This is an argument Bush should relish, dangerous as the left's lethargy is, because the "time out" argument is an emotional and flimsy one; really nothing more than a relativist bid to drop out. Kaus' worry of a "damaging, life-long" clash is a peculiar aversion to what already is — Islamism can trace its roots to the early part of the last century, its hijackings and assassinations four decades back, its global designs as old as I am. That's Kaus' life-long clash, having killed thousands before September 11th. Think back to when the increasingly Islamist Saddam Hussein still ruled in Baghdad, when Iraqis shown on television mouthed Ba'athist propaganda and we assumed they were our enemies — while we heard reports of the thousands dying under Saddam's misuse of his stipends. That particular "clash" ended abruptly, and in less than two years the West has an increasingly confident ally, fighting alongside us in the first "clash." Remember Afghanistan, once Osama bin Laden's inherited backyard, now on the verge of its first free and fair elections. We should seek the same potential in Iranian and Syrian democrats — democrats of all nations.
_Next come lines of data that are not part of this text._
a-AlGaSe (atomic ratio Al:Ga:Se = 50:6:44) by ML-DFT (r2SCAN) (remark: a learned potential made the glass) → static relative permittivity 11
a-Si–La–O (23.9 at.% Si, 11.3 at.% La and 64.8 at.% O) by ML-DFT (r2SCAN) (remark: a learned potential made the glass) → static relative permittivity 10
amorphous Ti8Hf56S36 by ML-DFT (r2SCAN) (remark: a learned potential made the glass) → static relative permittivity 18
amorphous In49Fe38Y13 oxide by ML-DFT (r2SCAN) (remark: a learned potential made the glass) → static relative permittivity 16
amorphous Ti68Al32 oxynitride with 21% N by ML-DFT (r2SCAN) (remark: a learned potential made the glass) → static relative permittivity 24
amorphous Zn69Ga17W14 oxide by ML-DFT (r2SCAN) (remark: a learned potential made the glass) → static relative permittivity 13
a-GeSe (atomic ratio Ge:Se = 57:43) by ML-DFT (r2SCAN) (remark: a learned potential made the glass) → static relative permittivity 22
a-Ga–Ti–Y–In–O (15.2 at.% Ga, 9.9 at.% Ti, 7.2 at.% Y, 5.7 at.% In and 62 at.% O) by ML-DFT (r2SCAN) (remark: a learned potential made the glass) → static relative permittivity 17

Marking time won't help: the authoritarian threat we face now came about precisely because the free West spent three generations trying to "digest" its gains after the Second World War, and again after the Cold War, all the while ignoring the Near East's festering culture. As with the Soviets, the left incorrectly assumes that our enemies are as lackluster and unfocused as they; it doesn't seem to register that democracy is a topic of discussion in Arab circles not only because Saddam Hussein was deposed but that the Near East's dictators can't be certain the same won't befall them. The region's reaction to a "hands-off" message from Washington is predictable, the resulting squelching of nascent democratic dissidents unsettling to think about.

Kaus' condition on a vote is a little bit of a fib, since he himself noted John Kerry's indifference to another strongman in Iraq. He should know what the Massachusetts senator thinks about individual liberties. What Kaus has signaled is that he's ready for another Jimmy Carter, which is difficult not to translate by any standard as an admission of defeat — and four deleterious years under an ineffectual loser. Is this what the rest of Kerry's supporters want? Defending such an aspiration would defeat John Kerry's bid for the White House, a killing blow President Bush could easily deliver.